## Extract to read:
Utilization of battery waste Mn2O3-C-ZnO2 composite has been successfully demonstrated towards device grade development of prototype solid-state pouch and coin cell assemblies by initially optimizing through single electrode configuration in liquid electrolyte. The waste powder derived from the dry cell was processed through chemical methods to obtain Mn2O3-C-ZnO2 composite. The polycrystalline manganese oxide-carbon composite with presence of zinc oxide exhibited non-uniform morphology in FE-SEM and HR-TEM analysis. The FTIR and XPS analysis confirmed the presence of manganese oxide and carbon in the waste material from battery waste along with inclusion of Zn-O component. The extracted Mn2O3-C-ZnO2 composite electrode exhibited specific capacitance of 389.86 F g−1 (areal: 267.83 mF cm−2) at 5 mV s−1 scan rate and 197.34 F g−1 (areal: 236.80 mF cm−2) at 2 mA cm−2 current density with potential window of 1 V in 1 M NaClO4 with 90.96% capacitive retention after 10,000 GCD cycles. The electrode was further used to fabricate solid-state device and coin cell supercapacitor. The solid-state pouch and coin cell devices fabricated with Na+ ions embedded in PVA gel polymer yields highest specific capacitance of 49.69 F g−1 (areal: 59.63 mF cm−2) at 5 mV s−1, and 7.93 F g−1 (areal: 9.51 mF cm−2) at 25 mV s−1, respectively with remarkable wide voltage window of 2 V. The maximum energy density of 5.32 Wh kg−1 and 0.44 Wh kg−1 at power density 231.48 W kg−1 and 291.67 W kg−1 have been achieved for pouch and coin cell devices, respectively. Practical applicability through powering small fan, and ‘VNIT’ acronym LED panel explores the potential for repurposing battery waste materials towards prototype device grade supercapacitive energy storage, offering both sustainable and economic advantages.

Methods

Materials

Discharged dry cell battery of Eveready Company, India, whereas 98% sulphuric acid (H2SO4) of Merck, PVDF (Polyvinylidene fluoride) of Sigma Aldrich, and NMP (N-Mrthylpyrrolidone) of Loba Chemie company were used.

Extraction of manganese oxide- carbon- zinc oxide composite

The Everyday dry cell battery was first dismantled and then cathode powder manganese oxide-carbon-zinc dioxide (Mn2O3-C-ZnO2), hereafter termed as MCZ was taken out. The extracted powder was finely grinded. 5 gm of extracted powder was mixed with 90 ml of double distilled water to that 10 ml of H2SO4 was added, kept it for stirring for 30 min and rinsed 8–10 times to remove some metal impurities, followed by filtering and drying of the powder over night at 80 °C and fine grinding.

## What you will do:
In the passage on battery waste composite, at what temperature was the filtered powder dried overnight?

## Data shown:

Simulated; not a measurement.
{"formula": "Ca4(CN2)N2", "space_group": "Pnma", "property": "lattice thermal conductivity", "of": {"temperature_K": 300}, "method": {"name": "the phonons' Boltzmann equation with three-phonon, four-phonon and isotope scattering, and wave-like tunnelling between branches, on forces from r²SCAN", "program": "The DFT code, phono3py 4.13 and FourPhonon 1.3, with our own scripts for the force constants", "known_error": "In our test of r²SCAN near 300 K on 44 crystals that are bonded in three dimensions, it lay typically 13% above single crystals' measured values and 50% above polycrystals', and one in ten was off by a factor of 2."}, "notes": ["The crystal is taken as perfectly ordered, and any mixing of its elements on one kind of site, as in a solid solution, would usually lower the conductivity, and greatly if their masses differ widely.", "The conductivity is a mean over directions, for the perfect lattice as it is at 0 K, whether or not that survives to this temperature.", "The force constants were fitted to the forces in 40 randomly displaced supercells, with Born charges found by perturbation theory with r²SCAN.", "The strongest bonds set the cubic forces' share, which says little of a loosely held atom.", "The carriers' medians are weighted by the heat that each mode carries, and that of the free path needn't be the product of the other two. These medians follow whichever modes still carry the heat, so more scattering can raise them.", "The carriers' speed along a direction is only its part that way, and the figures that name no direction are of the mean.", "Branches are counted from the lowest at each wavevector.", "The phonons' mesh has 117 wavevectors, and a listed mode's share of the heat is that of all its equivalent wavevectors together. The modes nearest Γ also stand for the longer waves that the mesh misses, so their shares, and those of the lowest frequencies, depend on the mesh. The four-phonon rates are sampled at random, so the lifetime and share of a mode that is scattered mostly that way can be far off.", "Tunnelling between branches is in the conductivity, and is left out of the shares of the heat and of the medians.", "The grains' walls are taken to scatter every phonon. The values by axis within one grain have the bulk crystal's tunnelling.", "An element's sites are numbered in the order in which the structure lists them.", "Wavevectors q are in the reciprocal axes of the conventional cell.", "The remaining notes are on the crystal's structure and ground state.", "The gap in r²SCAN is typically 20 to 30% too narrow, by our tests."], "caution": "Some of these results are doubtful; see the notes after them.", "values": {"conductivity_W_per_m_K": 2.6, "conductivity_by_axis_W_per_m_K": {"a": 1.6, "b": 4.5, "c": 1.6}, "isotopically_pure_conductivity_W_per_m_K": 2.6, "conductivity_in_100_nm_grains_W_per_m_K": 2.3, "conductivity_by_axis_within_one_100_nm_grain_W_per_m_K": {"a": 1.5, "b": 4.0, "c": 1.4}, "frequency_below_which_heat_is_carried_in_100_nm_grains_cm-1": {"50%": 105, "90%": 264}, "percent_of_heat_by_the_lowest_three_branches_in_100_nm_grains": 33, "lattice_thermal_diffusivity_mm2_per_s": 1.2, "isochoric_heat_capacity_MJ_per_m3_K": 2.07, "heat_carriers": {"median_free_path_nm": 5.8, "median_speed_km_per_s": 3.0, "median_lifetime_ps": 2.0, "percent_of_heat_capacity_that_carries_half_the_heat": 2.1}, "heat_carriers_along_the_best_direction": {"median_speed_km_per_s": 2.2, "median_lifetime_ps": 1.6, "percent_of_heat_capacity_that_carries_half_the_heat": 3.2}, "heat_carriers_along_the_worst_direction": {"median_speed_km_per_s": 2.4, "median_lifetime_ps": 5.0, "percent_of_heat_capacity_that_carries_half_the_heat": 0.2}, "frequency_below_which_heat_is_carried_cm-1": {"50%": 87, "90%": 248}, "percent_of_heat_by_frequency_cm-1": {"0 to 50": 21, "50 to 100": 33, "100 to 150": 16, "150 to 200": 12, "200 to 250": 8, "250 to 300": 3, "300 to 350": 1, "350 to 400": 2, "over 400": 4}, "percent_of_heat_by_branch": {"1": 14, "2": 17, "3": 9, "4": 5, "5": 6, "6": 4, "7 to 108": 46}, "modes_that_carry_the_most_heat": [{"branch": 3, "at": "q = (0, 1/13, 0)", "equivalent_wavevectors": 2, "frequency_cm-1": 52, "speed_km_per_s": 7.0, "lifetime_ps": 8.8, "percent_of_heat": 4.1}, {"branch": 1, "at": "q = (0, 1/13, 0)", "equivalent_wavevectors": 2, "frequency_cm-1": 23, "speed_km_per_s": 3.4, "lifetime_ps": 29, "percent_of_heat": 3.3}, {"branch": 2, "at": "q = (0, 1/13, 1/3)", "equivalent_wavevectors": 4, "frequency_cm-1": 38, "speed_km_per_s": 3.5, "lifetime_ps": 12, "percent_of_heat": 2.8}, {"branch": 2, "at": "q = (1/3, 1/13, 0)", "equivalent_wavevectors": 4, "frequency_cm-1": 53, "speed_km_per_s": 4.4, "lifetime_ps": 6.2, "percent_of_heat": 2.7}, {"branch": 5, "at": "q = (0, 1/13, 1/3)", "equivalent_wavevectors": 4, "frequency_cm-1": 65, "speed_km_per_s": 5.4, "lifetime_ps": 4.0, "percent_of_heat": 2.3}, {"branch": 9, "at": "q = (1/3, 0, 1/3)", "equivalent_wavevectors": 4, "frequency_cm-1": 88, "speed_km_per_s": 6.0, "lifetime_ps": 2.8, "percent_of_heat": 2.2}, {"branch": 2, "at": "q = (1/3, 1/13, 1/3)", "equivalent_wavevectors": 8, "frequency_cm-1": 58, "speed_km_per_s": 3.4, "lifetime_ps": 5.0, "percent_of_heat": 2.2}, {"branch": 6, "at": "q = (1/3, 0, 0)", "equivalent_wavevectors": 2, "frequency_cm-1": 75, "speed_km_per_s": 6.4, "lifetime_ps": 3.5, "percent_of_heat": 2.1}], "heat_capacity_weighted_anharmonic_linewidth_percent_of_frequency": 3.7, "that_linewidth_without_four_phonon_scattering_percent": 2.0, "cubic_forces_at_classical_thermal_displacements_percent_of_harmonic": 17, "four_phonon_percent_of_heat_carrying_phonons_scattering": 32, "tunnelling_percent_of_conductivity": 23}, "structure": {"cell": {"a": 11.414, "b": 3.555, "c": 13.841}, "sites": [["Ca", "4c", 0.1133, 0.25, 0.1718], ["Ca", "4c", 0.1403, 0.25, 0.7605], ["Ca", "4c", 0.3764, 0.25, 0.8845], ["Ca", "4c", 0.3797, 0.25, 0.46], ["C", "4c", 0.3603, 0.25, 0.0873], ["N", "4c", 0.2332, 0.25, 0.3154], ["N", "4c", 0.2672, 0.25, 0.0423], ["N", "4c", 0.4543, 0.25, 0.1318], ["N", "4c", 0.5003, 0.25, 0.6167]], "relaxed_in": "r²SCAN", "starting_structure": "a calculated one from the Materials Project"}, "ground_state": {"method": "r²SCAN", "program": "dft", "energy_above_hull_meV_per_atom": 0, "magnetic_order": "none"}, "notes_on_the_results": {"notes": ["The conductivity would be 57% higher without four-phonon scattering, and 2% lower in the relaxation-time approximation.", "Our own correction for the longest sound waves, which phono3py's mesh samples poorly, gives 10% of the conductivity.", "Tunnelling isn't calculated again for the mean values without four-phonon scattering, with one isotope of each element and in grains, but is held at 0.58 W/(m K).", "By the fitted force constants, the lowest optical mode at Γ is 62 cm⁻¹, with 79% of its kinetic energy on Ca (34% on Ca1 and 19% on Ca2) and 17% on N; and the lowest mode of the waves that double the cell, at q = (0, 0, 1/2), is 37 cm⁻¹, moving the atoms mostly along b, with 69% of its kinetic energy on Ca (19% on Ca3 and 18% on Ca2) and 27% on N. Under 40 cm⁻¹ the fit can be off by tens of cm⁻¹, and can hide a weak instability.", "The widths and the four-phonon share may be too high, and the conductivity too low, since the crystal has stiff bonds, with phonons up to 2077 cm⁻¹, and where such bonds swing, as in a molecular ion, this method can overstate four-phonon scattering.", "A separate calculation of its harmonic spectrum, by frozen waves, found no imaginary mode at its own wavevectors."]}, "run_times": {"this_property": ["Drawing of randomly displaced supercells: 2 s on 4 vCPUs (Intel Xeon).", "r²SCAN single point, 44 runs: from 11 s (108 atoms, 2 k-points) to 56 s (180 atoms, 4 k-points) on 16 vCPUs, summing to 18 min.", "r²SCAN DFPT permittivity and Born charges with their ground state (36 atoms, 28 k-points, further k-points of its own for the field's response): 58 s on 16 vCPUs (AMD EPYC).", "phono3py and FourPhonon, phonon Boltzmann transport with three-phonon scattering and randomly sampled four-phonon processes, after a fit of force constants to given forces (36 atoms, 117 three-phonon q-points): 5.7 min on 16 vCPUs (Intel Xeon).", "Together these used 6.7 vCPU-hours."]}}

## Solution for this problem:
80 °C